David Card disagrees with me about the iTunes rental model being potentially disruptive. Not sure why though. I'm sure we'll have more to say about this over time once the full experience get tested out. I'm back off to NY in a few minutes so just a few points.

1. 1,000 titles is just a start. Don't look at the initial count, look at the content partners. Dismissing this is like dismissing iTunes when it launched as it had only 200,00 songs. Oh wait, some folks did just that.

2. Apple is feeding the TV (along with the PC and iPod and iPhone). Quality on the TV is DVD quality or HiDef for a buck more. No issues there.

3. Release windows aren't great but is that really the issue?

4. Home network is still the weak link but that's the reason Apple is taking ownership of the experience.

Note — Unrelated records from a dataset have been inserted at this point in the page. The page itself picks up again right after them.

Approximate values from a learned model for possibly hypothetical materials (not simulated directly):

ML-r2SCAN run on Hg3BeTe4 (I-42m) finished: wavenumber of the highest-lying longitudinal polar phonon = 417 cm-1
ML-r²SCAN and r²SCAN+rVV10 run on monoclinic SrBi2O4 (#12) finished: wavenumber of the highest-lying longitudinal polar phonon = 654 cm-1
ML-r2SCAN run on monoclinic Sr2Sc2Te5 (#12) finished: wavenumber of the highest-lying longitudinal polar phonon = 251 cm-1
ML-r²SCAN and HSE06 run on orthorhombic Dy3MnCoS7 (#41) finished: wavenumber of the highest-lying longitudinal polar phonon = 384 cm-1
ML-r2SCAN run on monoclinic SrMg3Ti4O12 (#6) finished: wavenumber of the highest-lying longitudinal polar phonon = 826 cm-1
ML-r²SCAN+U and HSE06 run on triclinic LuFe7(PO4)8 (#1) finished: wavenumber of the highest-lying longitudinal polar phonon = 1257 cm-1
ML-r2SCAN run on monoclinic Na2Sc(CO3)(PO4) (#11) finished: wavenumber of the highest-lying longitudinal polar phonon = 1619 cm-1
ML-PBEsol+U run on tetragonal TiAsO4 (#109) finished: wavenumber of the highest-lying longitudinal polar phonon = 790 cm-1
ML-r²SCAN+U run on orthorhombic Sr4CoCrO8 (#65) finished: wavenumber of the highest-lying longitudinal polar phonon = 758 cm-1
ML-r2SCAN run on Li2ZnSiTe4 (P21) finished: wavenumber of the highest-lying longitudinal polar phonon = 390 cm-1
ML-r²SCAN and r²SCAN+rVV10 run on orthorhombic Ba2La4MgTeSe8 (#43) finished: wavenumber of the highest-lying longitudinal polar phonon = 264 cm-1
ML-r²SCAN+U and HSE06 run on CuAs2O6 (P42/mnm) finished: wavenumber of the highest-lying longitudinal polar phonon = 819 cm-1
ML-r²SCAN+rVV10 and r²SCAN run on Fr2AgBiBr6 (Fm-3m) finished: wavenumber of the highest-lying longitudinal polar phonon = 179 cm-1
ML-r2SCAN run on tetragonal Cu4FeTiO6 (#107) finished: wavenumber of the highest-lying longitudinal polar phonon = 762 cm-1
ML-r²SCAN+rVV10 and r²SCAN run on orthorhombic O2MgNP (#36) finished: wavenumber of the highest-lying longitudinal polar phonon = 1299 cm-1
ML-r²SCAN+U and HSE06 run on CaTeO2 (P-421m) finished: wavenumber of the highest-lying longitudinal polar phonon = 661 cm-1
ML-r²SCAN+U and HSE06 run on trigonal HfV2CrGeO9 (#156) finished: wavenumber of the highest-lying longitudinal polar phonon = 812 cm-1
ML-r²SCAN and r²SCAN+rVV10 run on tetragonal CuCd2InSe4 (#121) finished: wavenumber of the highest-lying longitudinal polar phonon = 220 cm-1
ML-r2SCAN run on rhombohedral BaAg6F8 (#148) finished: wavenumber of the highest-lying longitudinal polar phonon = 368 cm-1
ML-r²SCAN and r²SCAN+rVV10 run on trigonal BiSF (#156) finished: wavenumber of the highest-lying longitudinal polar phonon = 351 cm-1
ML-r²SCAN and r²SCAN+rVV10 run on monoclinic CaSc2Te4 (#10) finished: wavenumber of the highest-lying longitudinal polar phonon = 262 cm-1
ML-r²SCAN+U and HSE06 run on monoclinic RaCaCrF7 (#14) finished: wavenumber of the highest-lying longitudinal polar phonon = 625 cm-1
ML-r2SCAN run on In3AsS2 (Pmn21) finished: wavenumber of the highest-lying longitudinal polar phonon = 283 cm-1
ML-r²SCAN+rVV10 and r²SCAN run on Cs3K2NpO6 (C2/m) finished: wavenumber of the highest-lying longitudinal polar phonon = 612 cm-1
ML-r²SCAN+U and HSE06 run on rhombohedral BiFe2CoO6 (#146) finished: wavenumber of the highest-lying longitudinal polar phonon = 670 cm-1
ML-r²SCAN and r²SCAN+rVV10 run on trigonal Ca2SrS3 (#164) finished: wavenumber of the highest-lying longitudinal polar phonon = 336 cm-1
ML-r2SCAN run on monoclinic Ba2Sc6RuBr2O13 (#14) finished: wavenumber of the highest-lying longitudinal polar phonon = 782 cm-1
ML-r²SCAN and HSE06 run on trigonal ScSb15O24 (#156) finished: wavenumber of the highest-lying longitudinal polar phonon = 784 cm-1
ML-r2SCAN run on trigonal Ca2MgS3 (#164) finished: wavenumber of the highest-lying longitudinal polar phonon = 375 cm-1
ML-r2SCAN run on tetragonal RbNa3Li12Ge4O16 (#87) finished: wavenumber of the highest-lying longitudinal polar phonon = 848 cm-1
ML-r²SCAN and r²SCAN+rVV10 run on Sr3H3BrCl2 (Fmm2) finished: wavenumber of the highest-lying longitudinal polar phonon = 1117 cm-1
ML-r²SCAN+rVV10 and r²SCAN run on B4Pb3S3O17 (Cm) finished: wavenumber of the highest-lying longitudinal polar phonon = 1424 cm-1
Within ML-r2SCAN+rVV10, a dilute Zn dopant in C (P6<sub>3</sub>/mmc) is found to have a solution enthalpy referenced to the pure solute element of 6.96 eV.
LiAl2AgGe2O8 (R3c) was studied in ML-r2SCAN meta-GGA, where its electronic part of the relative permittivity (ε<sub>el</sub>) equals 2.66.
Interstitial Tl in TlNaSe (Pnma) (in the growth that favours it most) was studied in ML-r2SCAN+rVV10 with HSE06 band edges (remark: further charges may be stable), where its energy of defect formation with the Fermi level at the gap centre equals 1.28 eV.
Ge4C2MnS (Pmmm) was studied in ML-r2SCAN meta-GGA, where its Drude plasma frequency equals 2.85 eV.
NbZn<sub>3</sub> in contact with AlGaN<sub>2</sub>(000-1) was studied in ML-r2SCAN with HSE06 band edges (remark: this method failed a lab check), where its electron barrier height equals 2.49 eV.
Within ML-r2SCAN meta-GGA, crystalline HfW on top of ZrO<sub>2</sub> (remark: a learned potential made the glass) is found to have a work of separation W<sub>sep</sub> without relaxation of 4.34 J/m².
Within ML-r2SCAN+rVV10, Bi<sub>8</sub>Cu<sub>5</sub> (C2/m) is found to have an E<sub>f</sub> of 0.13 eV per atom.
RbN2TeO2F5 (P21/m) was studied in ML-r2SCAN+rVV10, where its predicted bandgap energy equals 3.74 eV.
Within ML-r2SCAN meta-GGA, amorphous Ni-Zr-Hf alloy (20 at.% Zr and 16 at.% Hf, balance Ni) (remark: a learned potential made the glass; the modulus is about 15% above a fully relaxed glass's) is found to have a Young modulus of 106 GPa.
Within ML-r2SCAN+rVV10, amorphous La52Ti48 oxide (remark: a learned potential made the glass) is found to have a density of 5.30 g/cc.
Ac4MgS8 (P-1) was studied in ML-r2SCAN meta-GGA, where its electronic part of the relative permittivity (ε<sub>el</sub>) equals 5.75.
V<sub>Si</sub> in Be<sub>8</sub>C<sub>5</sub>Si (P-4m2) (under the most favorable growth conditions for the defect) was studied in ML-r2SCAN with HSE06 band edges (remark: further charges may be stable), where its energy of defect formation with the Fermi level at the gap centre equals 3.21 eV.
The (112) surface of Zn2InAlSe5 (Cmc21) (from the bulk band edges) was studied in ML-HSE06 hybrid DFT, where its E<sub>vac</sub> − E<sub>VBM</sub> equals 6.39 eV.
CaF<sub>16</sub>Li<sub>4</sub>Na<sub>2</sub>U<sub>2</sub> (P-1) (at T = 300 K) was studied in ML-r2SCAN+U, where its isotopically pure κ<sub>ph</sub> equals 1.45 W/m·K.
O vacancy in Sr2OSe (P21/c) (in the growth that favours it most) was studied in ML-r2SCAN with HSE06 band edges (remark: further charges may be stable), where its energy of defect formation with the Fermi level at the gap centre equals -0.34 eV.
Within ML-r2SCAN+rVV10, the orthorhombic Pt<sub>2</sub>Ge<sub>3</sub>(100)/hexagonal CdS(10-10) interface, lattice match 4 (remark: this method failed a lab check) is found to have an interfacial work of separation of 1.15 J/m².
Ir(001) on a ScPO<sub>4</sub>(100) substrate was studied in ML-r2SCAN+rVV10 with HSE06 band edges, where its electron barrier height equals 2.71 eV.
Within ML-r2SCAN+rVV10 with HSE06 band edges, CuZn(110) on a LiNbO<sub>3</sub>(11−20) substrate is found to have an electron barrier height of 0.75 eV.
Within ML-HSE06 hybrid DFT, the (100) surface of TiTa2O6 (P42/mnm) (from the bulk band edges) is found to have an E<sub>vac</sub> − E<sub>VBM</sub> of 4.94 eV.
Ni<sub>2</sub>TiZr<sub>3</sub> (Fmm2) was studied in ML-r2SCAN meta-GGA, where its Drude plasma frequency equals 2.52 eV.
Within ML-r2SCAN+rVV10, a-C-H-La (34 at.% H and 19 at.% La, balance C, 2.374 g/cm3) (remark: a learned potential made the glass) is found to have a formation energy of -0.28 eV per atom.
a-B<sub>0.656</sub>C<sub>0.344</sub>:H (4 at.% H, 2.215 g/cm3) was studied in ML-r2SCAN+rVV10 (remark: a learned potential made the glass), where its formation energy equals 0.31 eV per atom.
Ca<sub>2</sub>Fe<sub>10</sub>O<sub>28</sub>PaSr<sub>6</sub> (Cm) was studied in ML-r2SCAN+U, where its compression modulus equals 160 GPa.
Within an ML model of the study of a defect (r2SCAN, against HSE06's band edges, with one trapped carrier's self-interaction removed), Pt on Be's site in MgBe7O8 (P3m1) (remark: further charges may be stable) is found to have a defect formation enthalpy at mid-gap E<sub>F</sub> under the growth conditions most favourable to the defect of 3.78 eV.
The (111) surface of Ru2TaGa (Fm-3m) was studied in ML-r2SCAN meta-GGA, where its surface energy σ equals 3.26 J/m².
LuU4O4S5 (I4/mmm) was studied in ML-HSE06 hybrid DFT, where its predicted bandgap energy equals 0.04 eV.
Within ML-r2SCAN meta-GGA, the (10-2) surface of Na6Ti2O7 (P21/c) (from the bulk band edges) is found to have an E<sub>vac</sub> − E<sub>VBM</sub> of 4.85 eV.
AsInOSr (P6<sub>3</sub>mc) was studied in ML-r2SCAN meta-GGA, where its ε<sub>s</sub> equals 13.3.
Within ML-r2SCAN+U, Fe<sub>3</sub>Ir<sub>4</sub>Mo<sub>3</sub>O<sub>18</sub>Rh<sub>2</sub> (P2) (at T = 300 K) is found to have an isotopically pure κ<sub>ph</sub> of 10.8 W/m·K.
Within ML-r2SCAN+rVV10, a-(Y<sub>0.79</sub>Bi<sub>0.21</sub>)<sub>2</sub>O<sub>3</sub> (remark: a learned potential made the glass) is found to have a Young modulus of 90 GPa.
Within ML-r2SCAN meta-GGA, Zn3Al on amorphous HfO2 with 7 O/nm² between them (remark: a learned potential made the glass) is found to have a work of separation W<sub>sep</sub> without relaxation of 3.95 J/m².
CdCoPuO6 (P-31c) was studied in ML-r2SCAN+U, where its hole effective mass m<sub>p</sub>* equals 4.2 m_0.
# Estimates from a network trained on simulations for known or invented materials (not first-principles results)

We ran ML-r²SCAN+rVV10 with HSE06 band edges on Se on In's site in InCrSe3 (Pnma) (remark: further charges may be stable) and found that its (0/−) charge transition level above the VBM is 1.0 eV.
When a-N0.7Sc0.3O1.85/gallium nitride is calculated with ML-r²SCAN with hybrid band edges (remark: a learned potential made the glass; this method failed a lab check), the ΔEc (barrier for electrons) is 2.3 eV.
When a neutral Al vacancy in BiAlO3 (I4/mcm) (Al-rich) is calculated with ML-r2SCAN meta-GGA, the E_f is 10.9 eV.
We ran ML-HSE06 hybrid DFT on a nitrogen-for-tellurium substitution (NTe) in tetragonal InPTe3 (P41212) (remark: further charges may be stable) and found that its (0/−) charge transition level above the VBM is 0.2 eV.
When a neutral magnesium vacancy defect (VMg) in orthorhombic MgNi2Sn4 (Cmcm) (Mg-rich) is calculated with ML-r²SCAN+rVV10, the E_f is 1.0 eV.
When triclinic As6Cd6Ga18Mg3Sb26 (P1) (at 300 K) is calculated with ML-r²SCAN+rVV10, the lattice thermal conductivity κl in the absence of isotopic disorder is 5 W/m-K.
We ran ML-r2SCAN meta-GGA on orthorhombic Au4Ca2IrLa6Ti (Imm2) and found that its bulk elastic modulus is 49 GPa.
We ran ML-r2SCAN meta-GGA on the (211) facet of tetragonal Au2Mg4Sr (P42/mnm) and found that its surface energy per unit area is 0.8 J m⁻².
When monoclinic Ca2Ge6Y (C2/m) is calculated with ML-r2SCAN meta-GGA, the plasma frequency ωp is 3.0 eV.
We ran an ML model of the study of adsorption in HSE06 (starting from r²SCAN's structures) on the (110) facet of fergusonite HoNbO4 and found that its OH adsorption energy (HSE06) is 1.8 eV.
We ran ML-r²SCAN+rVV10 on orthorhombic SbSn3Te4 (Cmmm) and found that its shear modulus μ is 20 GPa.
We ran ML-r²SCAN+rVV10 on rhombohedral NiPtTe3 (R-3m) and found that its estimated bandgap is 0.0 eV.
We ran ML-PBEsol + SOC on CrB-type IrTh and found that its bulk resistivity at room temperature is 14 μΩ-cm.
We ran ML-r²SCAN+rVV10 with HSE06 band edges on Ag(111) on La-ended La2SiO5(010) (X1 oxyorthosilicate structure) and found that its Schottky barrier height for electrons is 2.6 eV.
When amorphous (SnO2)0.598(In2O3)0.22(GeO2)0.183 is calculated with ML-r²SCAN+rVV10 (remark: a learned potential made the glass), the ρ is 6.4 g/cm³.
When tetragonal F12K4Mn2Pd (I41/amd) (at 300 K) is calculated with ML-r²SCAN+U, the lattice thermal conductivity κl in the absence of isotopic disorder is 0.9 W/m-K.
We ran ML-r²SCAN and r²SCAN+rVV10 on orthorhombic AsRb (P212121) and found that its static dielectric constant κ is 10.
When tetragonal Al2AsS4 (P4/nnc) is calculated with ML-r²SCAN and r²SCAN+rVV10, the high-frequency dielectric constant ε∞ is 6.1.
When bismuth(0001)/N-terminated molybdenum mononitride (11−20) is calculated with ML-r²SCAN+rVV10 (remark: this method failed a lab check), the work of separation W_sep is 0.4 J m⁻².
When the (100) facet of monoclinic ordered AuTe0.5S0.5 (Cm) is calculated with ML-r²SCAN+rVV10, the surface energy per unit area is 0.3 J m⁻².
When a lead-for-bismuth substitution (PbBi) in rhombohedral Bi2MgSe4 (R-3m) is calculated with ML-r²SCAN+rVV10 with HSE06 band edges (remark: further charges may be stable), the (0/−) charge transition level above the VBM is 0.0 eV.
We ran ML-r2SCAN meta-GGA on largely disordered CuNb on an a-ZrO2 substrate, interfacial oxygen 7 nm⁻² (remark: a learned potential made the glass; this method failed a lab check) and found that its eWF is 4.2 eV.
We ran ML-r2SCAN meta-GGA on the (111) facet of cubic Ca3F9Y (Pm-3m) (from the bulk band edges) and found that its ionization potential (IP) is 8.8 eV.
When a lithium-for-tin substitution (LiSn) in orthorhombic Ca3Se4Sn (Pmmm) is calculated with ML-r²SCAN+rVV10 with HSE06 band edges (remark: further charges may be stable), the (0/−) charge transition level above the VBM is 0.0 eV.
We ran ML-r²SCAN+rVV10 on KY2PTe2 (P1) and found that its mh* is 0.5 m₀.
When triclinic C32H28Br2CuN4 (P-1) is calculated with ML-HSE06 hybrid DFT, the high-frequency dielectric constant ε∞ is 3.1.
When cubic O6SbScSr2 (Fm-3m) is calculated with ML-HSE06 hybrid DFT, the estimated bandgap is 5.7 eV.
We ran ML-r²SCAN with HSE06 band edges on Pt3Zn on ZnS(001) (remark: this method failed a lab check) and found that its Schottky barrier height for electrons is 1.6 eV.
When tetragonal Ru3ScV2 (P4/mmm) is calculated with ML-r2SCAN meta-GGA, the ΔEf is -0.4 eV per atom.
We ran ML-r2SCAN meta-GGA on the (112) surface of IrCuSi (Pnma) and found that its workfunction is 5.0 eV.
We ran ML-r²SCAN+rVV10 with HSE06 band edges on the titanium disilicide (111) (Fddd)/lutetium pyrosilicate (110) interface (remark: this method failed a lab check) and found that its Schottky barrier height for electrons is 2.1 eV.
We ran ML-r²SCAN+rVV10 on manganese selenide (100) on a rhombohedral lanthanum aluminate (11-20) substrate (remark: this method failed a lab check) and found that its work of separation W_sep is 1.1 J m⁻².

Neural-network predictions for materials that may not exist (not calculations):

Calculations on Fe(110) on top of B-terminated ReB2(0001) with ML-r²SCAN+rVV10 (remark: this method failed a lab check) yield a work of adhesion (limited to the metal's work of cohesion) of 4.1 J/m².
Calculations on Pb(001) on top of RuB2(110) with ML-r²SCAN+rVV10 (remark: this method failed a lab check) yield a work of adhesion (limited to the metal's work of cohesion) of 0.9 J/m².
With ML-r²SCAN+rVV10, we obtain for Au(001) on AlN(10−10) (wurtzite structure) (remark: this method failed a lab check) a work of adhesion (limited to the metal's work of cohesion) of 1.8 J/m².
With ML-r²SCAN+rVV10, we obtain for Zn(0001) on top of SnO2(110) (remark: this method failed a lab check) a work of adhesion (limited to the metal's work of cohesion) of 1.1 J/m².
Calculations on Co(0001) on IrO2(101) (rutile structure) with ML-r²SCAN+rVV10 (remark: this method failed a lab check) yield a work of adhesion (limited to the metal's work of cohesion) of 3.1 J/m².
Calculations on TiAl(101) on top of N-terminated Ta2N(−12−11) with ML-r²SCAN+rVV10 (remark: this method failed a lab check) yield a work of adhesion (limited to the metal's work of cohesion) of 3.8 J/m².
Calculations on Bi(0001) on Mo5Si3(101) (W5Si3 structure) with ML-r²SCAN+rVV10 (remark: this method failed a lab check) yield a work of adhesion (limited to the metal's work of cohesion) of 0.6 J/m².
Calculations on Zn(0001) on top of Mo2N(101) with ML-r²SCAN+rVV10 (remark: this method failed a lab check) yield a work of adhesion (limited to the metal's work of cohesion) of 1.1 J/m².
Calculations on K(110) on top of ZrSi2(001) with ML-r²SCAN+rVV10 (remark: this method failed a lab check) yield a work of adhesion (limited to the metal's work of cohesion) of 0.27 J/m².
Calculations on Zn(0001) on top of MgF2(100) with ML-r²SCAN+rVV10 (remark: this method failed a lab check) yield a work of adhesion (limited to the metal's work of cohesion) of 0.25 J/m².
With ML-r²SCAN+rVV10, we obtain for Ti(0001) on LiAlO2(100) (γ-LiAlO2 structure) (remark: this method failed a lab check) a work of adhesion (limited to the metal's work of cohesion) of 1.3 J/m².
With ML-r²SCAN+rVV10, we obtain for Zn(0001) on top of Ti-terminated Ti5Si3(0001) (remark: this method failed a lab check) a work of adhesion (limited to the metal's work of cohesion) of 1.2 J/m².
With ML-r²SCAN+rVV10, we obtain for Al(111) on top of CoSi(001) (remark: this method failed a lab check) a work of adhesion (limited to the metal's work of cohesion) of 2.0 J/m².
Calculations on Ru(0001) on Al-ended Ti2AlN(0001) (211 MAX structure) with ML-r²SCAN+rVV10 (remark: this method failed a lab check) yield a work of adhesion (limited to the metal's work of cohesion) of 4.7 J/m².
Calculations on Os(0001) on top of Sn-terminated Zr2SnC(0001) with ML-r²SCAN+rVV10 (remark: this method failed a lab check) yield a work of adhesion (limited to the metal's work of cohesion) of 3.4 J/m².
With ML-r²SCAN+rVV10, we obtain for Fe(110) on top of Sn-terminated Ti2SnC(0001) (remark: this method failed a lab check) a work of adhesion (limited to the metal's work of cohesion) of 3.4 J/m².
Calculations on Pt(111) on N-ended Ta2N(11−21) (ε-Fe2N structure) with ML-r²SCAN+rVV10 (remark: this method failed a lab check) yield a work of adhesion (limited to the metal's work of cohesion) of 3.4 J/m².
With ML-r²SCAN+rVV10, we obtain for La(001) on top of LaScO3(010) (remark: this method failed a lab check) a work of adhesion (limited to the metal's work of cohesion) of 1.8 J/m².
With ML-r²SCAN+rVV10, we obtain for Cd(0001) on W-ended WC(0001) (tungsten carbide structure) (remark: this method failed a lab check) a work of adhesion (limited to the metal's work of cohesion) of 0.9 J/m².
With ML-r²SCAN+rVV10, we obtain for TiAl(101) on top of La-terminated La2SiO5(010) (remark: this method failed a lab check) a work of adhesion (limited to the metal's work of cohesion) of 1.3 J/m².
With ML-r²SCAN+rVV10, we obtain for Na(110) on top of Sn-terminated SrSnO3(010) (remark: this method failed a lab check) a work of adhesion (limited to the metal's work of cohesion) of 0.6 J/m².
With ML-r²SCAN+rVV10, we obtain for Ni(001) on top of Ta-terminated TaB2(0001) (remark: this method failed a lab check) a work of adhesion (limited to the metal's work of cohesion) of 6 J/m².
With ML-r²SCAN+rVV10, we obtain for Al(001) on top of HfC(001) (remark: this method failed a lab check) a work of adhesion (limited to the metal's work of cohesion) of 2.2 J/m².
Calculations on RuAl(110) on top of V-terminated SrVO3(001) with ML-r²SCAN+rVV10 (remark: this method failed a lab check) yield a work of adhesion (limited to the metal's work of cohesion) of 2.1 J/m².
Calculations on Cu(001) on top of ZrSi2(001) with ML-r²SCAN+rVV10 (remark: this method failed a lab check) yield a work of adhesion (limited to the metal's work of cohesion) of 2.9 J/m².
Calculations on Zn(0001) on LaOCl(001) (matlockite structure) with ML-r²SCAN+rVV10 (remark: this method failed a lab check) yield a work of adhesion (limited to the metal's work of cohesion) of 0.30 J/m².
Calculations on Ni(001) on top of YSi(010) with ML-r²SCAN+rVV10 (remark: this method failed a lab check) yield a work of adhesion (limited to the metal's work of cohesion) of 3.2 J/m².
Calculations on Pt(001) on top of Al-terminated Ti2AlN(0001) with ML-r²SCAN+rVV10 (remark: this method failed a lab check) yield a work of adhesion (limited to the metal's work of cohesion) of 5.0 J/m².
Calculations on TiAl(101) on top of NaCl(110) with ML-r²SCAN+rVV10 (remark: this method failed a lab check) yield a work of adhesion (limited to the metal's work of cohesion) of 0.6 J/m².
Calculations on Bi(0001) on Mo2N(001) (anti-anatase structure) with ML-r²SCAN+rVV10 (remark: this method failed a lab check) yield a work of adhesion (limited to the metal's work of cohesion) of 0.6 J/m².
With ML-r²SCAN+rVV10, we obtain for Co(0001) on top of V2C(110) (remark: this method failed a lab check) a work of adhesion (limited to the metal's work of cohesion) of 4.2 J/m².
Calculations on Ag(111) on BeO(11−20) (wurtzite structure) with ML-r²SCAN+rVV10 (remark: this method failed a lab check) yield a work of adhesion (limited to the metal's work of cohesion) of 0.5 J/m².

This isn't going to change the market tomorrow or the next day and Netflix will still ship lots of shiny disks for a while. This is about the future and providing the eco system that consumers want and the technology to make it happen. Short terms losers are likely competitors like Vudu and things like the Netflix streaming service. Will also put pressure on the Xbox eco system to get content off the box to other devices. Like iTunes Music Store, the world won't change overnight but today's news is super important and potentially disruptive.

Back in 2001 the big battle for the heir to the CD was DVD-Audio vs. SACD. The winner was the mp3 format and the iPod. Makes you wonder if in the battle between HD-DVD and Blue Ray, the winner on end will be plain old DVDs and on the other… Apple.